## Task to carry out
According to the text on oil and gas spillovers, which test verifies the authors' assumptions about volatility clustering? Answer in a few words, please.

## Reading text
####################

Finally, we can reach the conclusion that gas has an extremely low long term impact on oil, while the long term impact from oil on gas is almost always positive and moves between 0.01% and 0.02%.
While we find negligible accumulated influence between 0.0000% and 0.0050% from gas to oil, Batten et al. [17] find it up to 0.3000%. They find them also statistically significant and persistent. The calculated impulse of oil to gas by our study reaches the levels of 0.0250% while Batten’s et al. [17] up to 0.4000%. The difference in magnitude implies the assumption of different character for the markets. Low impulses indicate highly liquid markets, while higher influences more tight. The low impact from one commodity to the other complies with Geng et al. [16], who suggest that WTI impact on gas prices is fading. Since the ten-day horizon is short, then even more medium or long term impacts are negligible, something in further accordance with Geng et al. [16]. Honarvar [20] also finds low influence from one standard deviation of crude oil cost to unleaded retail premium gasoline price of 0.0100%.

4.5. Volatility Transmission

As discussed above, we also examine the volatility transmission, apart from the price spillovers. Even if one commodity might not affect the other commodity’s pricing, then it might affect the price range where the other commodity moves in. Volatility transmission might be more important, as it can shed light on whether these commodities can be used as hedging instruments against each other or for diversified and optimal portfolio allocation.
We start with our bivariate VAR (Table 5), aiming to find evidence on volatility spillovers, as Singhal and Ghosh [29] do for volatility spillovers between crude oil and market indices in India. We first account for serial correlation in our VAR model with the Portmanteau and Breusch-Godfrey statistics, and their results are negative (Table 5). However, even from the Figure 1 and Figure 2, it is quite obvious that there is volatility clustering, i.e., periods of low volatility are followed by periods of high volatility. The ARCH LM test verifies our assumptions (Table 5). We estimate that ΔGast−2 is statistically significant at 1%, and as a result transmits its volatility to oil. On the other hand, ΔOilt−1 and ΔOilt−4 are also significant at 5% and 10% respectively, when it comes to ΔGas volatility. Our first result again verifies that the true nature of volatility spillover is bilateral, and that no single commodity alone leads the market.
We estimate our DCC GARCH (1,1) coefficients as our data (returns) are stationary. We use both the symmetrical (DCC) and asymmetrical (ADCC) version of DCC GARCH (1,1) (Table 6 and Table 7). From our results, we can conclude there is statistical significance at 5% for our coefficients. Most importantly, the coefficients alpha and beta for both oil and gas are positive and significant. In addition, the sum of the coefficients for both commodities are close to one (1) implying that the shocks to the conditional variance are highly persistent. The sign and the sum, which is less than one (1), of alpha and beta coefficients for each commodity also validates the assumption of the stationarity of the covariance.

####################

## Dataset content
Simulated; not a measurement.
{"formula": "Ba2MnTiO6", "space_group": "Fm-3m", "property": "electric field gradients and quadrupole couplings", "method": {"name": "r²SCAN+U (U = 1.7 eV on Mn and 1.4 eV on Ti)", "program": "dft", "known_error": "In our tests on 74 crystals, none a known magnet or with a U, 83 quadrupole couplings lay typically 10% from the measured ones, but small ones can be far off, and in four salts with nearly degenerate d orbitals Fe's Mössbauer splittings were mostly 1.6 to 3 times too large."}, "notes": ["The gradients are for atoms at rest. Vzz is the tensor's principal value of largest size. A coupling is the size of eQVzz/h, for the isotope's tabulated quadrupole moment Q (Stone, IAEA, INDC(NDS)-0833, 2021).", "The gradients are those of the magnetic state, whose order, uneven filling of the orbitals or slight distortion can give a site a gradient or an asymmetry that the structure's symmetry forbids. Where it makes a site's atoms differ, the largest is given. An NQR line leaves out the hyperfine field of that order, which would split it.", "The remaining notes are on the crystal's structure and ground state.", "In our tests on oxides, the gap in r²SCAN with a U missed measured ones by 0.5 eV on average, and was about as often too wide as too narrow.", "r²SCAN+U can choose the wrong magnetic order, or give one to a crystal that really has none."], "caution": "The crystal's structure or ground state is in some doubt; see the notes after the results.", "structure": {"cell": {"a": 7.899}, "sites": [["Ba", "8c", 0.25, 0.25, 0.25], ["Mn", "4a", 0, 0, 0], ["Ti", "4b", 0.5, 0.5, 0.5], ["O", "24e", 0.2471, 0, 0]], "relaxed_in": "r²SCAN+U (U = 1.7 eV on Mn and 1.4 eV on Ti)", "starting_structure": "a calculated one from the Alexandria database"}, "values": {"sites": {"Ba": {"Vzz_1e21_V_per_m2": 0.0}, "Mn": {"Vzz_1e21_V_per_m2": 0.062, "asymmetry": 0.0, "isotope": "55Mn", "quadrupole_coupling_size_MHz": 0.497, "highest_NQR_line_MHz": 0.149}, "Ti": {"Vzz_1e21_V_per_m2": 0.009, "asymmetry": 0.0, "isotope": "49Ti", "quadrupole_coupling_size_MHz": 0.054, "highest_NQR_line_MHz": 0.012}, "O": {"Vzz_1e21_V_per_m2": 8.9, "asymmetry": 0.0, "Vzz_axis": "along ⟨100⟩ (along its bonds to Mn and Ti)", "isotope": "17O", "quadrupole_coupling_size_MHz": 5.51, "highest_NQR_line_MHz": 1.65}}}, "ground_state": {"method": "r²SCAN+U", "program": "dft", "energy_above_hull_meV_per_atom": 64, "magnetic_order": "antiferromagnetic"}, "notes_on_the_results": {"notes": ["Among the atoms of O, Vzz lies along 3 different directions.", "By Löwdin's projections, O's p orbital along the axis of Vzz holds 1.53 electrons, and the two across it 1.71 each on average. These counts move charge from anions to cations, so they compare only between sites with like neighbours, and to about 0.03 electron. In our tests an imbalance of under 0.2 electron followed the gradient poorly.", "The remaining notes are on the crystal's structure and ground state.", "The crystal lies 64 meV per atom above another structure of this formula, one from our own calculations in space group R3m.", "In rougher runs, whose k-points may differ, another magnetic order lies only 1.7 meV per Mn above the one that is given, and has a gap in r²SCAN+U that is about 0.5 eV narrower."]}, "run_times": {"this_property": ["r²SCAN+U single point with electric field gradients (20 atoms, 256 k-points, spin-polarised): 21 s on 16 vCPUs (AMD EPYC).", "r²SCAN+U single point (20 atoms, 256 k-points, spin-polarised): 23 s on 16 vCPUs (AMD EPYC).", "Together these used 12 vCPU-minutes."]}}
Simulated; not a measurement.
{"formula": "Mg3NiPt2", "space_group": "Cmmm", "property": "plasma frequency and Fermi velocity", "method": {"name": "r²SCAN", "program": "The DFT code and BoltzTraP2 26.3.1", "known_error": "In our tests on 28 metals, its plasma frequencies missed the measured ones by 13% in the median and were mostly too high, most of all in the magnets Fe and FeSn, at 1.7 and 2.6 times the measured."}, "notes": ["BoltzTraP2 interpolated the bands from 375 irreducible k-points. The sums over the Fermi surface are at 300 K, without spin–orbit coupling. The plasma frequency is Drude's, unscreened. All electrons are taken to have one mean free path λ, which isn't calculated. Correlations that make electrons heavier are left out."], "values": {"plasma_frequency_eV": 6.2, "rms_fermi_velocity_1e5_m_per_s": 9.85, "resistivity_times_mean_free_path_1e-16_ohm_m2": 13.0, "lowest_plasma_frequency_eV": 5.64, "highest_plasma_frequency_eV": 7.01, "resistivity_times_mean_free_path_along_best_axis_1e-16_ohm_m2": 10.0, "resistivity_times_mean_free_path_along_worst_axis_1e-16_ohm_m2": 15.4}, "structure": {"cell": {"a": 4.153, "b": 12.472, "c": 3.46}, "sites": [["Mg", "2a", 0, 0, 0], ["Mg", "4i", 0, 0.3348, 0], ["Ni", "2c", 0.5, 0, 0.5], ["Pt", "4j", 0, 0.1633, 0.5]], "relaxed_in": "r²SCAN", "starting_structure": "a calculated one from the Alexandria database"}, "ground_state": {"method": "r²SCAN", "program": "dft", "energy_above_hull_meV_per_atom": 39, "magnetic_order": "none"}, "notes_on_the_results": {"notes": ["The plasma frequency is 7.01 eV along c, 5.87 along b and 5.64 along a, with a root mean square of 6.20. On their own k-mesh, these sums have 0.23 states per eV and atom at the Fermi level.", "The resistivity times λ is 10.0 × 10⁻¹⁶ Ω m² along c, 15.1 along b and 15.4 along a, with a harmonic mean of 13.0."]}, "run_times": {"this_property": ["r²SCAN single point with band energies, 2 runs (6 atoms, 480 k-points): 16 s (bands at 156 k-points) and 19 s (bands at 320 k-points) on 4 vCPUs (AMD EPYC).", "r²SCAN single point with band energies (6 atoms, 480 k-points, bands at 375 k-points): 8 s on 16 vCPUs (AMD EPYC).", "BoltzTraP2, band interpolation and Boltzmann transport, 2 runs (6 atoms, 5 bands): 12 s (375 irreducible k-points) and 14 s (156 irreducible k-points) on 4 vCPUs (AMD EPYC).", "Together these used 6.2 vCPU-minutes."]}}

####################

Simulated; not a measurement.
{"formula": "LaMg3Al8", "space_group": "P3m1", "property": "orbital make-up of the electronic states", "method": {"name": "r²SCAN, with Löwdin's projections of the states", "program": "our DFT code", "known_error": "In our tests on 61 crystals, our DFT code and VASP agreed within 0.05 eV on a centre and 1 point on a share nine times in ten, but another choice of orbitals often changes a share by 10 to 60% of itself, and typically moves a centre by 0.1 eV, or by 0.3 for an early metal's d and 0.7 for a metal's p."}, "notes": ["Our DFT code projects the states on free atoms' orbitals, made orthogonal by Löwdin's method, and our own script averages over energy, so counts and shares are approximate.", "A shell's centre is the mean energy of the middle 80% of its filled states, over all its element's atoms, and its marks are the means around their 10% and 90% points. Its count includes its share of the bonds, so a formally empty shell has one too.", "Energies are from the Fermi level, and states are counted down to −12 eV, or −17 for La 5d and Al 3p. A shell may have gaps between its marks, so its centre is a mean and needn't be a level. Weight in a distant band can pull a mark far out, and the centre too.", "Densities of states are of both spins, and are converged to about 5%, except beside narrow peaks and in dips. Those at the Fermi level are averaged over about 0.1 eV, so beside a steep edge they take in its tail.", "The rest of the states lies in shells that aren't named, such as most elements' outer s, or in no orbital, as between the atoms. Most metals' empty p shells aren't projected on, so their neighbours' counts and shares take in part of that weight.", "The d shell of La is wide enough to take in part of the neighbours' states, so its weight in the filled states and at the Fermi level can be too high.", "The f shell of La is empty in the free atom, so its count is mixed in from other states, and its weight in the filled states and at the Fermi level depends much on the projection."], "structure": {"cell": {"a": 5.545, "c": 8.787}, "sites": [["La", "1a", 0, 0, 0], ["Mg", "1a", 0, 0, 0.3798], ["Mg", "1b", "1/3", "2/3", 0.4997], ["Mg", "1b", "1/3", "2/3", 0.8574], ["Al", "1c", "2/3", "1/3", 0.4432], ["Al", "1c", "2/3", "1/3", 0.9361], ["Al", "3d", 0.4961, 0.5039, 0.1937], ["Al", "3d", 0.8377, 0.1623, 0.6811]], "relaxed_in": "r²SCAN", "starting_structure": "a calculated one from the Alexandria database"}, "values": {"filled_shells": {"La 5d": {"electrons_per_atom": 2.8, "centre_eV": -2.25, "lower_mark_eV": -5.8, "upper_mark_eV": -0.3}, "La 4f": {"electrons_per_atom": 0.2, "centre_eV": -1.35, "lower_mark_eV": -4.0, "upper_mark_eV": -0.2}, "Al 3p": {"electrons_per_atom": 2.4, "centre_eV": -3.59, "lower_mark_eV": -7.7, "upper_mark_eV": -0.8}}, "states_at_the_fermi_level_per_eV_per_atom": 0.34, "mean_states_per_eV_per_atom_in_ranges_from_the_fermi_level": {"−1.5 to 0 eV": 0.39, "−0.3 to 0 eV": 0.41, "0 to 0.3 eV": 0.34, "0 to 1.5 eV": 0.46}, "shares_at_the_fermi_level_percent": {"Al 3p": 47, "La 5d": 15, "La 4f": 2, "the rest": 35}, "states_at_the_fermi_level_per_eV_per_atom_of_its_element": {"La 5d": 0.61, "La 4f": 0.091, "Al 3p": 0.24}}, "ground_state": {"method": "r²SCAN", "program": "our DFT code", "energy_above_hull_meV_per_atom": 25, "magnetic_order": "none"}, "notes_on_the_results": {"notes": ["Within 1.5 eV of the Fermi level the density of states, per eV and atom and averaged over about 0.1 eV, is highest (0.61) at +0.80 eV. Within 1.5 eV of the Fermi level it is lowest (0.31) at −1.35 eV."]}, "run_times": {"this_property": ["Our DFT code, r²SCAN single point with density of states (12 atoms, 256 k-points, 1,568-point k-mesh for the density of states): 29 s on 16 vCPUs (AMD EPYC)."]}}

####################

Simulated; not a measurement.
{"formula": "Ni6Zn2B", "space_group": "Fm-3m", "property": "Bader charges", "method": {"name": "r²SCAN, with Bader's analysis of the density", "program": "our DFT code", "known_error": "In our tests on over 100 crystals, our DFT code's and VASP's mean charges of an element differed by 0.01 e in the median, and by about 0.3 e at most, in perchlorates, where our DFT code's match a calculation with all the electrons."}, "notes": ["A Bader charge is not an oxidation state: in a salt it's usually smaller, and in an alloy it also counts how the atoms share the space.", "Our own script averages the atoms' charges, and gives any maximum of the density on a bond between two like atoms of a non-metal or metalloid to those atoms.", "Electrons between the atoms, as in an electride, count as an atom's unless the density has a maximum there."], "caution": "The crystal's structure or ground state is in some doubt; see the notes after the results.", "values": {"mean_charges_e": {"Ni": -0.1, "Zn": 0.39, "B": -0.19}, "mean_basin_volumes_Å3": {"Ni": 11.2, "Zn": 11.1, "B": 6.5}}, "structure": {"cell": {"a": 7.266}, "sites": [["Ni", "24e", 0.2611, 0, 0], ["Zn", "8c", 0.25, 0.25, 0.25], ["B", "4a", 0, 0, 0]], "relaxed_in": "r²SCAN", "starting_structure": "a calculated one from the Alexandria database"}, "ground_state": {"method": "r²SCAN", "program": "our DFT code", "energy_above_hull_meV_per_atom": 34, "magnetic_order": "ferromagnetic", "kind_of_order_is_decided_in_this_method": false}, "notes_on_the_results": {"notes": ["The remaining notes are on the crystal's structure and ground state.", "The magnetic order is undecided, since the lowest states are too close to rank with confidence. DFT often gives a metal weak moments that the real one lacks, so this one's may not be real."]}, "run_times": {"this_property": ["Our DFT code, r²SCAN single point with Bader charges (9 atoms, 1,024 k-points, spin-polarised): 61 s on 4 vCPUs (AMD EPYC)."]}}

####################

## Problem solution
The ARCH LM test.